Multiprocessing Keras Tuner

Hi All,

I am trying to run a distributed keras hyper tuning as below. The below is an example of a script file which should spin up multiple tuner processes which communicate to the chief worker.

def tunerProcess(tunerId=0):
    logging.basicConfig(
    filename='app.log',
    level=logging.DEBUG,
    filemode='a'
    )
    logging.info('********************* %s',tunerId)
    def build_model3(hp):
        model = Sequential()
        active_func_ss = ['relu', 'tanh']
        active_func = hp.Choice('activation', active_func_ss)
        active_func_last_ss = ['sigmoid', 'softmax','tanh']
        active_func_last = hp.Choice('activation', active_func_last_ss)
        lr_list = [1e-1,1e-2,1e-3,1e-4,1e-5,1.0,
                    2e-1,2e-2,2e-3,2e-4,2e-5,2.0,
                    3e-1,3e-2,3e-3,3e-4,3e-5,3.0,
                    4e-1,4e-2,4e-3,4e-4,4e-5,4.0,
                    5e-1,5e-2,5e-3,5e-4,5e-5,5.0]
        lr=hp.Choice('learning_rate', values=lr_list)

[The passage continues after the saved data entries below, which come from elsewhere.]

Calculated properties

| Compound | Symmetry | Case | Theory | DOS near E_F (about ±0.4 eV) [states/eV per atom] | Strain energy E_s [meV per atom] | σ (uniaxial, tension positive) [GPa] |
|---|---|---|---|---|---|---|
| ordered NbS₀.₇₅Se₁.₂₅ | P3m1 | +2.4% [1-100] uniaxial strain, lateral dimensions fixed | HSE06+D3(BJ) | 0.612 | 6.512 | 4.203 |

Calculated properties

Calculations on SnSi3CGe3 (space group Cm) ((001) in-plane biaxial strain of -2.25%) with GGA-PBE yield a cell volume per atom of 19 Å³ per atom.
With r²SCAN, we obtain for PdNiIn3 (space group P3m1) (under uniaxial strain of +1.5% in the [11-20] direction) an average DOS within approximately ±0.2 eV of the Fermi level of 0.288 states/eV per atom.
With r²SCAN, we obtain for Hf4ZrCN4 (space group R3m) an average DOS within approximately ±0.2 eV of the Fermi level of 0.279 states/eV per atom.
With DFT-LDA, we obtain for MgCdZn2O4 (space group Pm) (uniaxial ε_[010] = +3.6%, ε_⊥ = 0) a theoretical E_gap of 0.7 eV.
Calculations on GaTiTaO6 (space group P42nm) with HSE yield a theoretical lowest direct bandgap of 3.378 eV.
With GGA-PBE, we obtain for ZrTa3Nb4N8 (space group P3m1) (+1.5% biaxial strain in the (0001) plane, other dimensions held) an average nearest-neighbor distance ⟨d_NN⟩ of 2.231 Å, a shortest Nb–neighbor distance in the first coordination shell of 2.202 Å and a maximum distance from Nb to its first-shell neighbors of 2.259 Å.
Calculations on NbMoS4 (space group P-6m2) (+3% biaxial strain in (0001), no Poisson relaxation) with WC (remark: doubtful: it includes the strain energy of another functional's geometry) yield an E_strain of 24.03 meV per atom.
Calculations on Ti3CN2 (space group C2/c) with r²SCAN yield a cell volume per atom of 10 Å³ per atom.
Calculations on a nanosheet of InGaTe3 with r²SCAN yield a theoretical lowest direct bandgap of 0.585 eV.
With GW (G0W0@PBE), we obtain for SrO (space group P4/nmm) a theoretical lowest direct bandgap of 4.698 eV. When SrO (NaCl type, Fm-3m) is measured, the smallest direct gap is 5.79 eV (single crystal, 2 K, direct gap at X point).
With PET-MAD-S 1.6 (machine-learned potential), we obtain for HgZn4S5 (space group I-4m2) a cell volume per atom of 21 Å³ per atom.
Calculations on SrCaNCl (space group R3m) with GGA-PBEsol yield a compression modulus of 58 GPa.
With TPSS, we obtain for Ti2SnGeO8 (space group Cmm2) (remark: doubtful: it includes the strain energy of another functional's geometry) a formation energy per atom of -2.3 eV atom⁻¹.
Calculations on NaLiNb2O6 (space group R3) ((11-20) in-plane biaxial strain of +1.6%) with GGA-PBE yield an E_strain of 2.904 meV per atom and an average in-plane stress (σ_xx + σ_yy)/2 (tensile > 0) of 2.444 GPa.
Calculations on SiC (space group P3m1) with MACE-MPA-0 (machine-learned potential) yield a cell volume per atom of 11 Å³ per atom. Measurements on SiC (R3m) find a volume of 10.33 Å³/atom (diffraction).
With GGA-PBE, we obtain for MgPb2Zn5Te8 (space group P3m1) (using the MgCd2Zn5Te8 cell parameters) an average nearest-neighbor distance ⟨d_NN⟩ of 2.684 Å and a mean distance between the lead site and the 4 closest atoms of 3.041 Å.
Calculations on Ti2N2O (space group Cmc2_1) with GGA-PBE yield a θ_D^el of 428.5 K.
Calculations on a nanosheet of MoSe2 with GGA-PBE (remark: without LO-TO splitting) yield a maximum zone-center phonon frequency (no LO-TO splitting) of 342 cm-1.
Calculations on TaOSe (space group Pmn2_1) with r²SCAN yield an average DOS within approximately ±0.2 eV of the Fermi level of 0.500 states/eV per atom.
With MACE-MPA-0 (machine-learned potential), we obtain for YInO3 (space group R3c) a lowest optical phonon frequency at Γ (imaginary shown as negative) of 131.3 cm-1.
Calculations on Hf3ZrTiN5 (space group Imm2) with GGA-PBE yield a cell volume per atom of 11 Å³ per atom.
Calculations on CdZn3Se4 (space group P3m1) with GW (G0W0@PBEsol) yield a theoretical lowest direct bandgap of 1.722 eV. In the lab, CdZn3Se4 (alloy, F-43m) shows a band gap of 2.46 eV (film, 15 K, photoluminescence).
With PET-MAD-S 1.6 (machine-learned potential), we obtain for a nanosheet of WMoSe4 (biaxially strained in plane by +2%) an E_strain of 10.65 meV per atom and an average in-plane stress (tensile positive) of 2.531 N/m.
With MEAM (force field), we obtain for FeCo3Ni (space group R3m) a single-crystal elastic constant C44 of 70.38 GPa, a Hill-averaged Poisson ratio of 0.321, a longitudinal acoustic velocity (polycrystalline average) of 5.946 km/s, a polycrystalline shear wave velocity of 3.054 km/s and a θ_D^el of 455.2 K.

        for i in range(hp.Int('num_layers', min_value=1, max_value=8)):
            model.add(Dense(units=hp.Int('units_' + str(i),
                                         min_value=64,
                                         max_value=1024,
                                         step=32),
                            activation=active_func))

        model.add(Dense(1, activation=active_func_last))
        optimizer=hp.Choice('optimizer', values=['rmsprop','adamw','adam','SGD',
                                                 'adadelta','adagrad','adamax',
                                                 'adafactor','nadam'])

        # Conditional for each optimizer
        if optimizer == 'adam':
           optimizer = tf.keras.optimizers.Adam(learning_rate=lr)
        elif optimizer == 'SGD':
           optimizer = tf.keras.optimizers.SGD(learning_rate=lr)
        elif optimizer == 'rmsprop':
            optimizer = tf.keras.optimizers.RMSprop(learning_rate=lr)
        elif optimizer == 'adamw':
            optimizer = tf.keras.optimizers.AdamW(learning_rate=lr)
        elif optimizer == 'adadelta':
            optimizer = tf.keras.optimizers.Adadelta(learning_rate=lr)
        elif optimizer == 'adagrad':
            optimizer = tf.keras.optimizers.Adagrad(learning_rate=lr)
        elif optimizer == 'adamax':
            optimizer = tf.keras.optimizers.Adamax(learning_rate=lr)
        elif optimizer == 'adafactor':
            optimizer = tf.keras.optimizers.Adafactor(learning_rate=lr)
        elif optimizer == 'nadam':
            optimizer = tf.keras.optimizers.Nadam(learning_rate=lr)
        model.compile(optimizer,
                      loss='binary_crossentropy',
                      metrics=['precision'])
        return model

    x_train_normalized=np.loadtxt('x_train_normalized.csv',delimiter=',')
    y_train=np.loadtxt('y_train.csv',delimiter=',')
    x_test_normalized=np.loadtxt('x_test_normalized.csv',delimiter=',')
    y_test=np.loadtxt('y_test.csv',delimiter=',')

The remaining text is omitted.